▸ **TASK BRIEF**
Read the records below and report each line in which "hybrid" occurs.

Content starts

| compound | symmetry | case | theory | remark | result |
|---|---|---|---|---|---|
| AuNiSn2 | P-31m | - | DFT (LDA) | doubtful | electronic DOS in a window of about ±0.4 eV centered on the Fermi energy 0.448 states/eV per atom |
| TaSi5Ge6 | P-4m2, #115 | at 4 GPa | r2SCAN+rVV10 | - | electronic DOS in a window of about ±0.4 eV centered on the Fermi energy 0.283 states/eV per atom |
| Pb3Ge13 | P3m1, #156 | - | DFT-PBEsol | - | electronic DOS in a window of about ±0.4 eV centered on the Fermi energy 0.184 states/eV per atom |
| MgGeFe4O8 | F-43m, #216 | no spin | WC | - | electronic DOS in a window of about ±0.4 eV centered on the Fermi energy 1.133 states/eV per atom |
| HfWTi2O8 | Pmm2, #25 | -0.75% biaxial strain in the (001) plane | DFT-r2SCAN | - | electronic DOS in a window of about ±0.4 eV centered on the Fermi energy 0.132 states/eV per atom |
| ZrTi7Si8 | Pmmm, #47 | - | LAK | - | electronic DOS in a window of about ±0.4 eV centered on the Fermi energy 0.511 states/eV per atom |
| FeNbS4 | - | atomically thin sheet | DFT (LDA) | not the ground state | electronic DOS in a window of about ±0.4 eV centered on the Fermi energy 0.654 states/eV per atom; largest single-site spin moment (m_max) 0.768 Bohr magnetons |
| CrNbN2 | P4/mmm | no spin | AM05 | - | electronic DOS in a window of about ±0.4 eV centered on the Fermi energy 0.988 states/eV per atom |
| Ag3CdNiSe4 | P-43m, #215 | spins alternating (110) planes | RPBE | - | electronic DOS in a window of about ±0.4 eV centered on the Fermi energy 0.779 states/eV per atom; largest single-site spin moment (m_max) 0.927 Bohr magnetons |
| ZrTi3Se8 | P-4m2, #115 | - | rev-vdW-DF2 | - | electronic DOS in a window of about ±0.4 eV centered on the Fermi energy 0.430 states/eV per atom |
| Co3Pd2 | I4/mmm, #139 | spins ferromagnetic | DFT-PBE | - | electronic DOS in a window of about ±0.4 eV centered on the Fermi energy 1.050 states/eV per atom; electron spin polarization in an energy window around EF -66.43 %; largest single-site spin moment (m_max) 1.919 Bohr magnetons |
| K3W4O12 | Im-3m | -2% uniaxial strain along [001] | DFT-r2SCAN | - | electronic DOS in a window of about ±0.4 eV centered on the Fermi energy 0.171 states/eV per atom |
| RuCo4Si10 | Immm, #71 | +1.5% biaxial strain in the (001) plane, other dimensions held | DFT-PBE | - | electronic DOS in a window of about ±0.4 eV centered on the Fermi energy 0.446 states/eV per atom; strain energy 7.062 meV atom⁻¹; direction-averaged in-plane stress σip (positive for tension) 5.369 GPa |
| V2TaNbO8 | Imm2, #44 | - | DFT-PBE | - | electronic DOS in a window of about ±0.4 eV centered on the Fermi energy 0.375 states/eV per atom; electron spin polarization in an energy window around EF 93.33 %; largest single-site spin moment (m_max) 1.741 Bohr magnetons |
| cubic MgTi2O4 | - | at 2.5 GPa | RPBE | - | electronic DOS in a window of about ±0.4 eV centered on the Fermi energy 0.584 states/eV per atom |
| ZrNb5N6 | R32, #155 | +3% biaxial strain in the (10-10) plane | DFT-PBEsol | doubtful: the average over energy may be far from the value at the Fermi level itself, and can even change the other way | electronic DOS in a window of about ±0.4 eV centered on the Fermi energy 0.288 states/eV per atom |
| lithium niobite | P3m1, #156 | at 6 GPa | PBE+D3(BJ) | - | electronic DOS in a window of about ±0.4 eV centered on the Fermi energy 0.269 states/eV per atom |
| HgBa2Ca2Pd3O8 | P4/mmm | - | DFT-PBEsol | - | electronic DOS in a window of about ±0.4 eV centered on the Fermi energy 0.242 states/eV per atom |
| ZrNi4As2 | P42/mnm, #136 | - | DFT-PBEsol | - | electronic DOS in a window of about ±0.4 eV centered on the Fermi energy 0.721 states/eV per atom |
| W3VS8 | Pmm2 | +1.6% uniaxial strain along [100] | PBE+D3(BJ) | - | electronic DOS in a window of about ±0.4 eV centered on the Fermi energy 0.235 states/eV per atom; strain energy 2.870 meV atom⁻¹; σ_uniaxial (tensile > 0) 3.410 GPa |
| Sr2Cu3InO7 | Pmmm, #47 | +2% uniaxial strain along [001], other dimensions held | DFT-PBEsol | - | electronic DOS in a window of about ±0.4 eV centered on the Fermi energy 0.288 states/eV per atom |
| W3MoGeSi7 | Amm2 | +3% biaxial strain in the (010) plane, other dimensions held | DFT-PBE | - | electronic DOS in a window of about ±0.4 eV centered on the Fermi energy 0.200 states/eV per atom; strain energy 37.92 meV atom⁻¹; direction-averaged in-plane stress σip (positive for tension) 13.54 GPa |
| RuFe2Pd | P4/mmm, #123 | -0.8% uniaxial strain along [100] | DFT-PBEsol | doubtful | electronic DOS in a window of about ±0.4 eV centered on the Fermi energy 1.264 states/eV per atom; largest single-site spin moment (m_max) 2.822 Bohr magnetons; strain energy 0.232 meV atom⁻¹; σ_uniaxial (tensile > 0) -0.626 GPa |
| ScNb3Al12 | P4mm, #99 | on the lattice of ScHf3Al12 | DFT-r2SCAN | - | electronic DOS in a window of about ±0.4 eV centered on the Fermi energy 0.322 states/eV per atom |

{"compound": "hexagonal Ni₂Nb", "space_group": "P6₃/mmc, hexagonal", "system": "biaxially strained by -3% in the (0001) plane", "method": "DFT (r2SCAN)", "V/N [Å³/atom]": 12.2}
{"compound": "Sc2IrCo", "space_group": "P4/mmm", "system": "P4/mmm order with 33% unlike pairs", "method": "DFT (PBEsol)", "V/N [Å³/atom]": 15.4}
{"compound": "tetragonal Al₂Sr₃O₆", "space_group": "I4/mmm, tetragonal", "method": "rigid-ion Morse (force field)", "V/N [Å³/atom]": 13.1}
{"compound": "CsH5P2O8", "space_group": "P-1", "system": "+3% biaxial strain in the (100) plane", "observed": "unstrained CsH5P2O8 (P-1): volume 12.22 Å³/atom (diffraction)", "method": "PET-OMat-S+D3(BJ) (machine-learned potential)", "V/N [Å³/atom]": 12.6}
{"compound": "MgSnO3", "space_group": "P4/mbm", "method": "MACE-MPA-0 (machine-learned potential)", "V/N [Å³/atom]": 12.2}
{"compound": "tetragonal InAg₂AsSe₄", "space_group": "I-4, tetragonal", "method": "DFT (PBEsol)", "V/N [Å³/atom]": 27.2}
{"compound": "post-perovskite Fe₂O₃", "space_group": "Cmcm, orthorhombic", "system": "biaxially strained by +1.2% in the (010) plane", "observed": "unstrained Fe2O3 (R-3c): volume 10.06 Å³/atom (diffraction)", "method": "DFT (r2SCAN)", "V/N [Å³/atom]": 9.8}
{"compound": "triclinic Pb₄H₆Cl₁₀Si₄", "space_group": "P-1, triclinic", "system": "at p = 3 GPa", "method": "r²SCAN+rVV10", "V/N [Å³/atom]": 20.5}
{"compound": "orthorhombic MoNb₂O₈", "space_group": "Cmm2, orthorhombic", "method": "DFT (r2SCAN)", "V/N [Å³/atom]": 14.0}
{"compound": "C10H6Se2", "space_group": "P-1", "system": "+1% biaxial strain in the (001) plane", "observed": "unstrained C10H6Se2 (P-1): volume 12.25 Å³/atom (298 K, diffraction)", "method": "rVV10", "V/N [Å³/atom]": 11.8}
{"compound": "trigonal Pb₃Cd₃S₂Se₄", "space_group": "P3m1, trigonal", "method": "N12", "V/N [Å³/atom]": 31.9}
{"compound": "orthorhombic CuO₂", "space_group": "Cmcm, orthorhombic", "observed": "CuO2 (Fmmm): volume 18.93 Å³/atom (diffraction)", "method": "r²SCAN+D3(BJ)", "V/N [Å³/atom]": 9.1}
{"compound": "Rb4CdAs2", "space_group": "R-3m", "method": "DFT (r2SCAN)", "V/N [Å³/atom]": 43.2}
{"compound": "trigonal Nb₂TaS₃Se₃", "space_group": "P3m1, trigonal", "method": "rev-vdW-DF2", "V/N [Å³/atom]": 20.3}
{"compound": "tetragonal MnBa₂TeO₆", "space_group": "P4/mmm, tetragonal", "observed": "MnBa2TeO6 (Fm-3m): volume 13.91 Å³/atom (diffraction)", "method": "hybrid DFT (HSE06)", "V/N [Å³/atom]": 14.0}
{"compound": "triclinic C₄H₉NO₂Se", "space_group": "P-1, triclinic", "method": "r²SCAN+D3(BJ)", "V/N [Å³/atom]": 8.9}
{"compound": "Sr2SnZr3O9", "space_group": "P4/mmm", "method": "DFT (PBEsol)", "V/N [Å³/atom]": 14.1}
{"compound": "In3GaP3Sb", "space_group": "Amm2", "method": "hybrid DFT (HSE06)", "V/N [Å³/atom]": 26.4}
{"compound": "monoclinic Ga₂Sr₃As₄", "space_group": "C2/m, monoclinic", "system": "under uniaxial strain of -0.5% in the [010] direction", "method": "DFT (PBEsol)", "V/N [Å³/atom]": 25.7}
{"compound": "monoclinic NiHfSi₃", "space_group": "P2/m, monoclinic", "method": "DFT (r2SCAN)", "V/N [Å³/atom]": 14.7}
{"compound": "orthorhombic Cu₅Pt₃", "space_group": "Cmmm, orthorhombic", "method": "SevenNet-l3i5 (machine-learned potential)", "V/N [Å³/atom]": 13.4}
{"compound": "tetragonal B₄N₂AsSb", "space_group": "P-4m2, tetragonal", "method": "DFT (PBEsol)", "V/N [Å³/atom]": 10.3}
{"compound": "orthorhombic NiCo₂Rh", "space_group": "Pmm2, orthorhombic", "system": "biaxially strained by -0.75% in the (001) plane", "method": "MACE-MPA-0 (machine-learned potential)", "V/N [Å³/atom]": 11.8}
{"compound": "HfOI2", "space_group": "R3m", "system": "at 1 GPa", "method": "DFT-LDA", "V/N [Å³/atom]": 22.1}
{"compound": "triclinic ZrIn₄Te₄", "space_group": "P-1, triclinic", "method": "DFT (r2SCAN)", "V/N [Å³/atom]": 32.7}
{"compound": "orthorhombic ordered SrMn₂Si₁.₅Ge₀.₅", "space_group": "Amm2, orthorhombic", "system": "at p = 4 GPa", "method": "SevenNet-0 (machine-learned potential)", "V/N [Å³/atom]": 17.1}
{"compound": "hexagonal In₅C₃N", "space_group": "P6₃mc, hexagonal", "method": "BEEF-vdW", "V/N [Å³/atom]": 17.5}
{"compound": "tetragonal Ga₆CoBa", "space_group": "P4/mmm, tetragonal", "system": "at p = 15 GPa", "method": "SevenNet-l3i5 (machine-learned potential)", "V/N [Å³/atom]": 16.7}
{"compound": "monoclinic ordered Mg₀.₅Zn₀.₃₇₅Cd₀.₁₂₅Se", "space_group": "C2, monoclinic", "method": "hybrid DFT (HSE06)", "V/N [Å³/atom]": 25.4}
{"compound": "rhombohedral ordered Sc₂Cd₀.₅Zn₀.₅Cu", "space_group": "R-3m, rhombohedral", "system": "biaxially strained by -0.75% in the (0001) plane", "method": "DFT (r2SCAN)", "V/N [Å³/atom]": 18.4}
{"compound": "BaCaHgP2", "space_group": "Cmc21", "method": "SG4", "V/N [Å³/atom]": 25.4}
{"compound": "cubic RhFe₇Re₄Si₄", "space_group": "P-43m, cubic", "method": "DFT (PBEsol)", "V/N [Å³/atom]": 12.0}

Content ends

▸ **FINAL ANSWER**
{"compound": "tetragonal MnBa₂TeO₆", "space_group": "P4/mmm, tetragonal", "observed": "MnBa2TeO6 (Fm-3m): volume 13.91 Å³/atom (diffraction)", "method": "hybrid DFT (HSE06)", "V/N [Å³/atom]": 14.0}
{"compound": "In3GaP3Sb", "space_group": "Amm2", "method": "hybrid DFT (HSE06)", "V/N [Å³/atom]": 26.4}
{"compound": "monoclinic ordered Mg₀.₅Zn₀.₃₇₅Cd₀.₁₂₅Se", "space_group": "C2, monoclinic", "method": "hybrid DFT (HSE06)", "V/N [Å³/atom]": 25.4}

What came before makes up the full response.